On 28/9/2006, at 13:44, Hans-Joerg Bibiko wrote:
[...] But I don't know, if it would be too difficult to implement this within TextMate. I could image that some users doesn't know the issue of BOM.
I do indeed think that a BOM in UTF-8 files is misguided at best [1] (which is why you can’t enable it in TM).
The reason TM will preserve it is only that some users actually do rely on them [2] -- so to preserve it seemed like the best compromise between not wanting to endorse them or even acknowledge that BOMs have a valid role in UTF-8 files, but at the same time not screw up files where the user went out of his way to place a BOM there.

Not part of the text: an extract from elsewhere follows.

[1.3, 4.62, 13.28], [0.02, 2.46, 13.7], [1.25, 0.38, 14.34], [0.02, 5.87, 15.04], [1.28, 3.72, 15.56], [0.01, 1.64, 16.14], [1.27, 7.14, 16.78], [0.01, 5.01, 17.36], [1.27, 2.9, 17.93], [0.0, 0.82, 18.56], [1.27, 6.3, 19.14], [0.0, 4.18, 19.72], [1.26, 2.09, 20.35], [0.0, 0.0, 20.95], [1.27, 5.46, 21.48], [0.0, 3.34, 22.12], [1.27, 14.73, 2.23], [0.0, 9.27, 2.87], [1.27, 11.41, 3.4], [0.0, 13.5, 4.0], [1.27, 8.02, 4.63], [0.0, 10.15, 5.22], [1.27, 12.25, 5.8], [0.01, 14.35, 6.41], [1.27, 8.88, 7.0], [0.01, 11.0, 7.6], [1.27, 13.1, 8.2], [0.02, 15.21, 8.8], [1.27, 9.73, 9.36], [-0.0, 11.87, 10.0], [1.29, 13.95, 10.59], [-0.01, 8.54, 11.23], [1.24, 10.57, 11.62], [-0.02, 14.16, 12.7], [1.25, 12.2, 13.28], [0.0, 9.98, 13.66], [1.3, 7.97, 14.34], [-0.01, 13.44, 15.02], [1.27, 11.3, 15.56], [0.01, 9.22, 16.12], [1.27, 14.72, 16.78], [-0.0, 12.59, 17.33], [1.27, 10.49, 17.93], [0.01, 8.41, 18.55], [1.27, 13.89, 19.14], [0.0, 11.76, 19.7], [1.27, 9.68, 20.35], [0.0, 7.59, 20.95], [1.26, 13.04, 21.48], [-0.0, 10.93, 22.12], [3.79, 14.74, 2.23], [2.53, 9.27, 2.87], [3.8, 11.41, 3.4], [2.53, 13.5, 4.01], [3.8, 8.02, 4.63], [2.53, 10.15, 5.2], [3.8, 12.26, 5.8], [2.54, 14.36, 6.42], [3.8, 8.88, 6.99], [2.54, 11.0, 7.58], [3.8, 13.11, 8.2], [2.55, 15.22, 8.83], [3.81, 9.72, 9.35], [2.54, 11.86, 9.97], [3.81, 13.94, 10.61], [2.53, 8.49, 11.24], [3.81, 10.55, 11.62], [2.53, 14.24, 12.7], [3.8, 12.23, 13.26], [2.54, 10.04, 13.7], [3.8, 7.98, 14.34], [2.53, 13.45, 15.04], [3.8, 11.31, 15.56], [2.54, 9.22, 16.14], [3.8, 14.73, 16.78], [2.53, 12.6, 17.36], [3.8, 10.49, 17.94], [2.54, 8.41, 18.56], [3.8, 13.89, 19.15], [2.53, 11.76, 19.72], [3.8, 9.68, 20.35], [2.53, 7.59, 20.95], [3.79, 13.04, 21.48], [2.53, 10.93, 22.12], [-1.26, 11.84, 12.34]], "top_of_the_easiest_route_A": [[-2.53, 8.45, 0.55], [-1.26, 10.5, 1.05], [-2.53, 12.67, 1.56], [-1.26, 8.88, 22.79], [-2.53, 14.29, 23.3], [-1.26, 12.24, 23.8], [0.0, 0.87, 0.55], [1.26, 2.92, 1.05], [0.0, 5.09, 1.56], [1.26, 1.3, 22.79], [0.0, 6.71, 23.3], [1.26, 4.66, 23.8], [0.0, 8.45, 0.55], [1.26, 10.5, 1.05], [0.0, 12.67, 1.56], [1.26, 8.88, 22.79], [0.0, 14.29, 23.3], [1.26, 12.24, 23.8], [2.53, 8.45, 0.55], [3.79, 10.5, 1.05], [2.53, 12.67, 1.56], [3.79, 8.88, 22.79], [2.53, 14.29, 23.3], [3.79, 12.24, 23.8], [-1.27, 14.74, 2.22], [-2.54, 9.28, 2.86], [-1.27, 11.41, 3.39], [-2.54, 13.51, 3.99], [-1.28, 8.02, 4.61], [-2.55, 10.16, 5.2], [-1.29, 12.27, 5.78], [-2.55, 14.36, 6.39], [-1.3, 8.89, 6.96], [-2.57, 11.02, 7.57], [-1.29, 13.13, 8.18], [-2.56, 15.22, 8.79], [-1.31, 9.74, 9.28], [-2.6, 11.95, 9.94], [-1.3, 14.0, 10.6], [-2.62, 8.53, 11.22], [-0.96, 12.12, 13.51], [-2.49, 10.02, 13.8], [-1.19, 7.93, 14.38], [-2.44, 13.39, 15.01], [-1.21, 11.26, 15.68], [-2.47, 9.19, 16.16], [-1.21, 14.71, 16.78], [-2.48, 12.58, 17.37], [-1.21, 10.46, 17.99], [-2.48, 8.39, 18.58], [-1.23, 13.88, 19.15], [-2.5, 11.75, 19.72], [-1.24, 9.66, 20.37], [-2.51, 7.58, 20.96], [-1.25, 13.04, 21.49], [-2.52, 10.93, 22.13], [1.26, 7.15, 2.22], [-0.01, 1.69, 2.87], [1.25, 3.82, 3.39], [-0.02, 5.92, 3.99], [1.25, 0.44, 4.64], [-0.02, 2.56, 5.21], [1.24, 4.67, 5.78], [-0.03, 6.77, 6.38], [1.24, 1.31, 7.03], [-0.04, 3.42, 7.6], [1.22, 5.53, 8.15], [-0.04, 7.64, 8.74], [1.22, 2.21, 9.44], [-0.07, 4.3, 9.98], [1.21, 6.43, 10.5], [-0.03, 0.95, 11.29], [1.17, 3.3, 11.83], [0.07, 6.66, 12.66], [2.31, 5.71, 12.53], [0.03, 2.37, 13.72], [1.33, 0.35, 14.35], [0.12, 5.84, 14.99], [1.31, 3.72, 15.51], [0.05, 1.6, 16.13], [1.34, 7.11, 16.76], [0.05, 5.0, 17.34], [1.31, 2.89, 17.93], [0.04, 0.81, 18.56], [1.3, 6.29, 19.14], [0.03, 4.17, 19.71], [1.29, 2.08, 20.35], [0.02, -0.0, 20.96], [1.28, 5.45, 21.48], [0.01, 3.34, 22.12], [1.26, 14.74, 2.23], [-0.01, 9.28, 2.86], [1.26, 11.42, 3.39], [-0.01, 13.51, 4.0], [1.25, 8.02, 4.62], [-0.02, 10.16, 5.19], [1.25, 12.27, 5.78], [-0.02, 14.37, 6.41], [1.24, 8.88, 6.98], [-0.03, 11.02, 7.56], [1.24, 13.13, 8.18], [-0.02, 15.24, 8.84], [1.24, 9.72, 9.33], [0.0, 11.9, 9.93], [1.25, 13.97, 10.6], [-0.06, 8.48, 11.13], [1.28, 10.45, 11.62], [0.02, 14.16, 12.69], [1.47, 12.18, 13.24], [0.1, 9.93, 13.75], [1.38, 7.88, 14.31], [0.13, 13.47, 15.1], [1.32, 11.3, 15.57], [0.08, 9.18, 16.16], [1.34, 14.71, 16.81], [0.06, 12.59, 17.4], [1.31, 10.47, 17.94], [0.05, 8.38, 18.57], [1.3, 13.88, 19.17], [0.03, 11.75, 19.74], [1.29, 9.66, 20.35], [0.02, 7.58, 20.96], [1.28, 13.04, 21.49], [0.01, 10.92, 22.14], [3.79, 14.73, 2.22], [2.52, 9.28, 2.86], [3.78, 11.41, 3.39], [2.52, 13.51, 4.0], [3.78, 8.02, 4.63], [2.51, 10.15, 5.2], [3.77, 12.26, 5.79], [2.5, 14.37, 6.4], [3.77, 8.88, 7.0], [2.5, 11.0, 7.58], [3.75, 13.12, 8.18], [2.49, 15.24, 8.8], [3.74, 9.71, 9.37], [2.49, 11.86, 9.98], [3.76, 13.96, 10.56], [2.46, 8.19, 11.91], [3.72, 10.49, 11.63], [2.61, 14.22, 12.69], [4.01, 12.18, 13.23], [2.6, 10.02, 13.76], [3.82, 7.89, 14.3], [2.65, 13.43, 15.03], [3.86, 11.3, 15.55], [2.59, 9.19, 16.13], [3.86, 14.7, 16.79], [2.58, 12.58, 17.36], [3.84, 10.47, 17.93], [2.57, 8.39, 18.56], [3.83, 13.87, 19.15], [2.56, 11.75, 19.72], [3.82, 9.67, 20.35], [2.55, 7.58, 20.96], [3.81, 13.03, 21.48], [2.54, 10.92, 22.13], [-1.32, 10.64, 11.65]]}, "notes_on_the_results": {"doubts": ["For Pt as an interstitial, or on a site beside an interstitial Cu atom, at the boundary: its highest hop along [11-4] moves 4 atoms at once, by 9.1 Å in all, in a cell only 9.1 Å wide, so its barrier may depend on that width."]}, "run_times": ["search for forms and paths on the learned potential PET-MAD, 18 runs (107 to 161 atoms): 2 to 2,982 s each on 8 vCPUs (AMD EPYC, Intel Xeon).", "search for forms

Though I realize there is a problem for users who get their hands on BOM infested files and want an easy way to cleanse them. I am leaning toward bringing up a “warning” when encountering UTF-8 files with a BOM, which would then allow the user to select to get rid of it.
[1] UTF-8 exists so that files can use unicode but still be backwards compatible, a BOM does destroy some of this backward compatibility, e.g. the shell won’t pickup the shebang line of a script if it has a BOM, and e.g. grep’ing through multiple files with BOMs will produce “bad” output if something on the first line of one of the files is matched.
[2] The users who I have spoken with which rely on them do so only because they do not send the proper encoding in the http headers and then assume that the user agent will still treat the received file as UTF-8 on the sight of the BOM.